Which lines of the material contain the word "Fermi"? Show each one.

━━━━━━━━━━━━━━━━

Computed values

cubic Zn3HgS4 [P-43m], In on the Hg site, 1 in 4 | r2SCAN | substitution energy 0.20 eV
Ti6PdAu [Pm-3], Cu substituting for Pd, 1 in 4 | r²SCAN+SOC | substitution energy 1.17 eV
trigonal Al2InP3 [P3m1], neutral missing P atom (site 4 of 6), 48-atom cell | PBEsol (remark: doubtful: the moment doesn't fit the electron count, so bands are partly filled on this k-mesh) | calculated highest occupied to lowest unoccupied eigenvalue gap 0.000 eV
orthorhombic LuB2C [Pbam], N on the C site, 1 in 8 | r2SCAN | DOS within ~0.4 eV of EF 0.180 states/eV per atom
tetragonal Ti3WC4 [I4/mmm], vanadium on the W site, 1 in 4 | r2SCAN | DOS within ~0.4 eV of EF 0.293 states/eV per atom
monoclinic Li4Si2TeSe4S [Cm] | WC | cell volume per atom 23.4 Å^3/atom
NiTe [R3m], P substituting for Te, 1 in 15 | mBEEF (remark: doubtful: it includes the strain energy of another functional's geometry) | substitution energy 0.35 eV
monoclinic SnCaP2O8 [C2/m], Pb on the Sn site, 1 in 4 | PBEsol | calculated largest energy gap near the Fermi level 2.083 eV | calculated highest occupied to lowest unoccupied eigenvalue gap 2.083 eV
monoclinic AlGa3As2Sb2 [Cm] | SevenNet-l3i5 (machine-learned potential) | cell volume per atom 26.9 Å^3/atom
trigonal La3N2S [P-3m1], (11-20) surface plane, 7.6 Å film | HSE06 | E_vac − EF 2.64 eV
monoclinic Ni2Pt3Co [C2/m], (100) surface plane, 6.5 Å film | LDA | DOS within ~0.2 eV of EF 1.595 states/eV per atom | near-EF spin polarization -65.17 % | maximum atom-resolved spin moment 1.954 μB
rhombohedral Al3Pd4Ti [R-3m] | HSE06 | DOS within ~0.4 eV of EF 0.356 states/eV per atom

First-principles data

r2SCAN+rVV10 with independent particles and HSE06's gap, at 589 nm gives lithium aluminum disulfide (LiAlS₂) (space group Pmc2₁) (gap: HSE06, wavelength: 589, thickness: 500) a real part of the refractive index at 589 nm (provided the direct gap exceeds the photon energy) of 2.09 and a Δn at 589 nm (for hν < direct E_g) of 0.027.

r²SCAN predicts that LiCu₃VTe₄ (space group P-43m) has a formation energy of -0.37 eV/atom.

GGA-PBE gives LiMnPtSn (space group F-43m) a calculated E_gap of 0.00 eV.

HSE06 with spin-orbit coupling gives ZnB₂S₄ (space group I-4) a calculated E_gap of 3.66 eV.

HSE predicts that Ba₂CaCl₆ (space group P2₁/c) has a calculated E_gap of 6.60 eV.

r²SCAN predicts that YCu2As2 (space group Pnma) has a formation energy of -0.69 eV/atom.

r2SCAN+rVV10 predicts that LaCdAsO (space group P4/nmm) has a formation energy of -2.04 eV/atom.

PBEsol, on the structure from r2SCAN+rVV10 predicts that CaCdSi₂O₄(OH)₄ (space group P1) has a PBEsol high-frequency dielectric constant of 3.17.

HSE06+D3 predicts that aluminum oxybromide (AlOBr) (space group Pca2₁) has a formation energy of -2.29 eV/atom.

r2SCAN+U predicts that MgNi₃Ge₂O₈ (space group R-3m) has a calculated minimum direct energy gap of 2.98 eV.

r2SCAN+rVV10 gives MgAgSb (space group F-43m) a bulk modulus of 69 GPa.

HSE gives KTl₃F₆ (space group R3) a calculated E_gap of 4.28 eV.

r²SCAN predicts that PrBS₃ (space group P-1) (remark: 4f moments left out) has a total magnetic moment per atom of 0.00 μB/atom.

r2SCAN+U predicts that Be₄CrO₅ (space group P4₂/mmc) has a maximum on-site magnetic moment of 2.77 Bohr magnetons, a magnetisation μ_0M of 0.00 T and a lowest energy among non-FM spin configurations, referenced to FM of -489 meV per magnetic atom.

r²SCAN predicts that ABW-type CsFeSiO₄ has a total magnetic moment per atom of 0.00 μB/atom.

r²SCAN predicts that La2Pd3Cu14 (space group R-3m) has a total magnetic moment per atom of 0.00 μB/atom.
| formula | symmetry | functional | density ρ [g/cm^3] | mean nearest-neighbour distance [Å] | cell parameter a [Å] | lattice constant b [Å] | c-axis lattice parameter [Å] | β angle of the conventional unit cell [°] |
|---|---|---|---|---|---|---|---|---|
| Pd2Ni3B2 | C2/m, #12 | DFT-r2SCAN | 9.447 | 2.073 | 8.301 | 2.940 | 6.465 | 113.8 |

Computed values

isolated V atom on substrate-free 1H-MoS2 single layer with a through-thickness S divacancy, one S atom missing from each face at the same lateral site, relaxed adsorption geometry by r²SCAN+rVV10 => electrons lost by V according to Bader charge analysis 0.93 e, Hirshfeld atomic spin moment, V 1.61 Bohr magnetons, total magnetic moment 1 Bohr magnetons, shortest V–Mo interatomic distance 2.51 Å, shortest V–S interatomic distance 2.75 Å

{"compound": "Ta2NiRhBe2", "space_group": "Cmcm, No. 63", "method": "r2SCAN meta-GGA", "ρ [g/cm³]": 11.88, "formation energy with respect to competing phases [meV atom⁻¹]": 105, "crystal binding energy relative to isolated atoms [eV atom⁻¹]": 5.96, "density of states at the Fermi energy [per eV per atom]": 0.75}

━━━━━━━━━━━━━━━━

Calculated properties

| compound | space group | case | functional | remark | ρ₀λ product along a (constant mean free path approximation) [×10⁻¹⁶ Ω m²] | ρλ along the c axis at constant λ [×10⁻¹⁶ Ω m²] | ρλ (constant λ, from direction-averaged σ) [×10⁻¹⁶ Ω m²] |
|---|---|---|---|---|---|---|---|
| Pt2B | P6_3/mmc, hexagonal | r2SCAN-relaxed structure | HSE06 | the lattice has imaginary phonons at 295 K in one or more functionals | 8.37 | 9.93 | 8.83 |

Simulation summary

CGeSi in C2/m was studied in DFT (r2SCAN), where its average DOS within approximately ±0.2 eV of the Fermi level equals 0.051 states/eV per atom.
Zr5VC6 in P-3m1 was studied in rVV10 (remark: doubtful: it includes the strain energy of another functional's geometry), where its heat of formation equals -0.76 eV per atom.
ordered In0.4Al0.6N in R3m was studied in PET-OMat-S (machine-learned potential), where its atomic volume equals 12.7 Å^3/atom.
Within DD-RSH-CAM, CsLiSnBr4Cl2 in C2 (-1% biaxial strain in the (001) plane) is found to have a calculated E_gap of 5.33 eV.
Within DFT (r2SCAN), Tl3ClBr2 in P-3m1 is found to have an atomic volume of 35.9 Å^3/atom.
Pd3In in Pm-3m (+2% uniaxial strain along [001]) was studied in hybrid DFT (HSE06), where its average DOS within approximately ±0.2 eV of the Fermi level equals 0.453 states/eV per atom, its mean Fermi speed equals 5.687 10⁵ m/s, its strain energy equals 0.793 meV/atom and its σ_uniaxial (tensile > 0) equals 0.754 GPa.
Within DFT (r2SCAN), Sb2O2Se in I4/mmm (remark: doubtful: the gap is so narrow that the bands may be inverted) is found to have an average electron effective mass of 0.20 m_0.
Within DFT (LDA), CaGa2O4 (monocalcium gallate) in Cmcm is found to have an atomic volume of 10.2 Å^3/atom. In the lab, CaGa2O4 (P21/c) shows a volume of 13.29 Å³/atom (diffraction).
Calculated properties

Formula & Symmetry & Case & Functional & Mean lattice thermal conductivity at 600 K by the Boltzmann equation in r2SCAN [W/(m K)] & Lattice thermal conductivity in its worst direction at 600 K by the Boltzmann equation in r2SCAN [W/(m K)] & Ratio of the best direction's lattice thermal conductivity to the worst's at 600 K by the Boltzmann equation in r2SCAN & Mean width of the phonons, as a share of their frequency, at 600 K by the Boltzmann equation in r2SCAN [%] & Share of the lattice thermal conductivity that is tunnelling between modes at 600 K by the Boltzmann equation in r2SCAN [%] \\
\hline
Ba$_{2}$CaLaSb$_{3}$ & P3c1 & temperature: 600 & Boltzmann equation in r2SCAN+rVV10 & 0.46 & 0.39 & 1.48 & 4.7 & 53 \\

━━━━━━━━━━━━━━━━

- _Exercise answer_:
monoclinic SnCaP2O8 [C2/m], Pb on the Sn site, 1 in 4 | PBEsol | calculated largest energy gap near the Fermi level 2.083 eV | calculated highest occupied to lowest unoccupied eigenvalue gap 2.083 eV
{"compound": "Ta2NiRhBe2", "space_group": "Cmcm, No. 63", "method": "r2SCAN meta-GGA", "ρ [g/cm³]": 11.88, "formation energy with respect to competing phases [meV atom⁻¹]": 105, "crystal binding energy relative to isolated atoms [eV atom⁻¹]": 5.96, "density of states at the Fermi energy [per eV per atom]": 0.75}
CGeSi in C2/m was studied in DFT (r2SCAN), where its average DOS within approximately ±0.2 eV of the Fermi level equals 0.051 states/eV per atom.
Pd3In in Pm-3m (+2% uniaxial strain along [001]) was studied in hybrid DFT (HSE06), where its average DOS within approximately ±0.2 eV of the Fermi level equals 0.453 states/eV per atom, its mean Fermi speed equals 5.687 10⁵ m/s, its strain energy equals 0.793 meV/atom and its σ_uniaxial (tensile > 0) equals 0.754 GPa.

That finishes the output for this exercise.